We also rank very well (usually top 5) in google for a range of industry related keywords, yet click through rates are very disappointing.
Granted, our site is about natural skin care and personal care products, which may not lend themselves well to on-line sales – can’t touch, smell, feel them, try them – but considering our visitors come from search engines having used specific keywords to find information they are after, it is a surprising that they only view one or two pages on average…
Any ideas?
Fred responds: Thank you for your comment. It sure is a little tougher to actually implement than to actually talk about.
It seems you have some conversion issues. I would suggest the reason for this is that when you arrive on your site the user isnt hit immediately with what exactly your products can do for them, i.e. the core benefit.
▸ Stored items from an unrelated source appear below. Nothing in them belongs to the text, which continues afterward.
Al0.0625Ga0.9375As/In0.5Ga0.5As0.875P0.125 on InP(001) was studied in ML-HSE06 + spin-orbit coupling (remark: this method failed a lab check), where its barrier height for electrons going from Al$_{0.0625}$Ga$_{0.9375}$As to In$_{0.5}$Ga$_{0.5}$As$_{0.875}$P$_{0.125}$ equals -0.19 eV.

Within ML-r2SCAN, TmIn₂Ge (space group F-43m, #216) is found to have a bulk modulus B of 64 GPa.

the Ba$_2$CaGa(113) surface (space group P4/mmm) was studied in ML-r2SCAN, where its electron work function equals 2.45 eV.

an YPt$_3$/AlSb(110) Schottky junction was studied in ML-r2SCAN, where its interface energy equals -0.21 J/m².

ScRhCuTi (space group F$\bar{4}$3m) was studied in ML-r2SCAN, where its predicted band gap E$_g$ equals 0.00 eV.

Within ML-HSE06, amorphous 42.9Al$_2$O$_3$-24.8Ta$_2$O$_5$-22.9La$_2$O$_3$-9.5SiO$_2$ (mol%) (remark: a learned potential made the glass) is found to have a predicted bandgap with tail states of 5.26 eV.

Within ML-G0W0 with spin-orbit coupling, Sr$_3$HfO$_5$ (space group P4/mmm) is found to have a predicted band gap E$_g$ of 5.08 eV.

InRh$_3$Te$_5$ (space group P2/m) was studied in ML-r2SCAN, where its predicted band gap E$_g$ equals 0.00 eV.

Within ML-r²SCAN+rVV10 with HSE06 band edges, GeS(100) with a TiSe(10$\bar{1}$0) overlayer, fit 2 (remark: this method failed a lab check) is found to have a φ$_{Bn}$ of 0.69 eV.

Within ML-r²SCAN with HSE06 band edges, TiAl2 on GaSb(001) (remark: this method failed a lab check) is found to have a φ$_{Bn}$ of 0.34 eV.

amorphous 36.2In$_2$O$_3$-46.2SnO$_2$-17.7Ga$_2$O$_3$ (mol%) was studied in ML-r²SCAN+rVV10 (remark: a learned potential made the glass), where its formation energy per atom equals -1.82 eV atom⁻¹.

OAl (space group P4/nmm) was studied in ML-r2SCAN, where its modulus of rigidity (G) equals 63 GPa.

Within ML-r2SCAN, MgLuCuSe$_3$ (space group Cmcm) is found to have a predicted band gap E$_g$ of 1.44 eV.

Within ML-r2SCAN, Zr$_3$Si$_2$ (space group P4/mbm) is found to have a direction-averaged coefficient of linear thermal expansion (CLTE) at 300 K of 7.2 ×10⁻⁶ K⁻¹.

Within ML-HSE06 + spin-orbit coupling, the Cd$_{0.625}$Zn$_{0.375}$Se/InP interface, coherently strained to (001)-oriented InP$_{0.75}$Sb$_{0.25}$ (remark: this method failed a lab check) is found to have a barrier height for holes going from Zn$_{0.375}$Cd$_{0.625}$Se to InP of -0.39 eV.

Within ML-r2SCAN, the (011) surface of BaCu3Ti8F40 (space group Cm) is found to have a surface energy of 0.30 J/m².

Within ML-r2SCAN, the TiGa$_2$Si(111) surface (space group P4$_2$/mmc) is found to have an electron work function of 4.23 eV.

a LaOF(100)/GaSb(110) heterostructure was studied in ML-r²SCAN+rVV10 with HSE06 band edges, where its barrier height for holes going from LaOF to GaSb equals -3.75 eV.

Si$_3$Bi$_{24}$PtRh$_4$ (space group P$\bar{3}$c1) was studied in ML-r²SCAN+rVV10, where its bulk modulus B equals 63 GPa.

Within ML-r2SCAN, neutral $\mathrm{v_{O}}$ in Sc$_3$YO$_2$ (space group Pmmn) (O-rich) is found to have an energy of formation of 6.51 eV.

Within ML-PBEsol, La$_2$Cu$_3$Sn (space group Fmmm) is found to have a predicted band gap E$_g$ of 0.00 eV.

Within ML-r2SCAN, the SrCu(TeO$_3$)$_2$(100) surface (space group C2/c) (from the bulk band edges) is found to have an ionisation energy of 5.56 eV.

the K$_2$LiSb(010) surface (space group Cmcm) was studied in ML-r²SCAN+rVV10, where its ionisation energy equals 2.28 eV.

Na$_3$Mg$_6$Sc(PO$_4$)$_6$ (space group P4$_2$/mmc) was studied in ML-r²SCAN+rVV10, where its modulus of rigidity (G) equals 66 GPa.

Within ML-r²SCAN+rVV10, Ho(0001) covered by TiSi(110) (remark: this method failed a lab check) is found to have an ideal work of separation of 2.93 J/m².

amorphous Zr90Si5Al5 oxynitride with 50% N was studied in ML-r²SCAN+rVV10 (remark: a learned potential made the glass), where its elastic modulus equals 151 GPa.

Rb4Hf2Te3S3 (space group I-42m) was studied in ML-r²SCAN+rVV10, where its formation energy equals -1.40 eV atom⁻¹.

RbTiP$_2$O$_7$ (space group P2$_1$/c) was studied in ML-r²SCAN+U+rVV10, where its modulus of rigidity (G) equals 37.8 GPa.

C15H19IN2O2S (space group P-1) was studied in ML-r²SCAN+rVV10, where its formation energy equals -0.13 eV atom⁻¹.

MgTa$_2$O$_6$(100) with an YSb(100) overlayer was studied in ML-r²SCAN+rVV10 with HSE06 band edges (remark: this method failed a lab check), where its φ$_{Bn}$ equals 0.39 eV.

ZnAl$_{10}$O$_{16}$ (space group Cm) was studied in ML-r²SCAN+U (remark: without LO-TO splitting), where its highest phonon wavenumber at q = 0 (without LO–TO splitting) equals 879 cm^-1.

Within ML-r2SCAN, SrGa$_2$Si$_2$ (space group P$\bar{3}$m1) is found to have a formation energy of -0.31 eV atom⁻¹.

I can understand that the top of your site is for SEO and I am sure you rank quite well in the engines from all the lovely search engine text food on your pages. But I think you could revise this slightly. I would suggest a little bit of reworking by putting the section that starts with the marone header. I would then put some of your product categories below that with a short description of their main benefits. Here is a little example:
https://www.onlinemarketingsydney.com.au/images/natural-skin-webpage.gif
Put all the SEO stuff at the bottom of that page or reduce the font size significantly. I would also do the same on your product pages. You are losing (mine) and your visitors attention the minute they land on the page.
That is just a small suggest and may require a bit of a reworking of the pages.